On reflecting on class last week something that sticks in my mind is the personal selling element of integrated marketing communications. Unfortunately I do not have documents I can share to give examples of this phenomenon. His name was Jim, he was a salesman that we began to call Salesman Clause. His way of selling to the client was to say yes. Yes to price reductions, waive requirements, offer any and every additional service we offered all at the price of a basic plan. He was our salesman in the mid-west territories and we would all gather in the administration department when he called in, giving the fantastic news that he had signed another client. A round of applause would ensue, and then the questions would begin. Finance would want to know the specifics of what he had offered, operations would want to know how accurate the information they were going to be getting was going to be, implementation would want to know what kind of ridiculous dates had been put on everything, that the company could never meet.
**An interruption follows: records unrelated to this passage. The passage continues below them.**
First-principles data

Formula  Space group  Functional  Result
Ra4AsBr4  C2/m  r²SCAN+rVV10  electrons per atom (filled shells, As 4s) 1.8; band centre from the Fermi level (filled shells, As 4s) -10.25 eV; electrons per atom (filled shells, As 4p) 5.0; band centre from the Fermi level (filled shells, As 4p) -2.40 eV; electrons per atom (filled shells, Br 4p) 5.8; band centre from the Fermi level (filled shells, Br 4p) -5.83 eV
LaCuSnS₃  Pnma  r2SCAN  electron density of states mass 1.2 m_e; effective density of conduction states at 300 K 3.3e+19 per cm³; distance to the next conduction band 0.00 eV; hole mass 1.3 m_e; hole density of states mass 2.1 m_e; effective density of valence states at 300 K 7.8e+19 per cm³
Ni₂RuPtAl₄  R3̄m  r2SCAN  electrons per atom (filled shells, Ni 3d) 8.9; band centre from the Fermi level (filled shells, Ni 3d) -2.22 eV; electrons per atom (filled shells, Ru 4d) 7.7; band centre from the Fermi level (filled shells, Ru 4d) -2.75 eV; electrons per atom (filled shells, Pt 5d) 9.1; band centre from the Fermi level (filled shells, Pt 5d) -4.74 eV
LaBiO₃  R3̄  r2SCAN  quadrupole coupling size (Bi) 540 MHz; highest NQR line (Bi) 90.1 MHz; field gradient Vzz (O) 5.00 ×10²¹ V/m²; field gradient's asymmetry (O) 0.52; quadrupole coupling size (O) 3.09 MHz; highest NQR line (O) 0.886 MHz
Sc₂PBr₂  P3̄m1  r²SCAN+rVV10  field gradient Vzz (Sc) 0.04 ×10²¹ V/m²; field gradient's asymmetry (Sc) 0.00; quadrupole coupling size (Sc) 0.215 MHz; highest NQR line (Sc) 0.046 MHz; field gradient Vzz (P) -0.07 ×10²¹ V/m²; field gradient's asymmetry (P) 0.00
TlLa5S8  I-4  r2SCAN  bulk modulus 67 GPa
K₂LiPaO₄  P2/m  r2SCAN  formation energy -2.71 eV per atom
CaLaCrWO₆  Pc  r²SCAN+U  formation energy -2.88 eV per atom
Ta₃Mo₂Rh  Cmmm  r2SCAN  interband ε2 (0.5 eV) 64; interband ε2 (0.75 eV) 46; interband ε2 (1 eV) 43; interband ε2 (1.25 eV) 42; interband ε2 (1.5 eV) 41; interband ε2 (2 eV) 38
Ca2Rh4AuSb3  P-4m2  r2SCAN  absorption of a small sphere in water (400 to 700 nm) 22 μm²/μm³; absorption of a small sphere in water (700 to 1350 nm) 6.4 μm²/μm³
VCo₇  Fm3̄m  r2SCAN  volume 11.0 Å³ per atom
Sc₃Co₈Ga  R3m  r2SCAN  volume 13.4 Å³ per atom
First-principles data

* HfSe3 (P21/m), Mg-on-Se substitution (site 3 of 3), 1 in 24: r²SCAN (remark: doubtful: a missing or small moment may come from starting with too little spin, or none) computed occupied-unoccupied gap 0.000 eV
* Ag3Cu2Al2 (11-20) (R3m), 7.0 Å film: LDA electronic DOS in a window of about ±0.2 eV centered on the Fermi energy 0.283 states/eV per atom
{"compound": "CaY2F8", "space_group": "Fmm2", "method": "r2SCAN", "r2SCAN gap without the coupling [eV]": 8.11}
{"compound": "Sn4Zn3RhSr2", "space_group": "P-4m2", "method": "r2SCAN", "electrons per atom (filled shells, Sn 5p)": 3.5, "band centre from the Fermi level (filled shells, Sn 5p) [eV]": -2.85}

Jim would always respond with an inarticulate answer, the CFO would give him an atta-boy and the conference call would end, on a high note for Jim and the CFO, everyone else scraping the bottom of the barrel. Then the paperwork would start to flow in, contracts that had horrible figures, insane due dates that we could never meet, and files that were so messy it would take a month to wade through the data just to get a simple enrollment file. Decisions had to be made as to what battles we wanted to fight, the CFO was no help because in his eyes Jim could do no wrong. Eventually, Jim decided to move on to a different company, making huge sales, with unachievable promises. Personal selling is a huge aspect of integrated marketing communications, but it has to be done right, within the regulations and rules to be affective.

1 comment:

Diane Braselton said...

Dana, I completely agree. I worked with a "Jim" in the past and it was a nightmare at times. Ultimately, the blame rests with management, because if they allow it, then the "Jims" of the world will never change.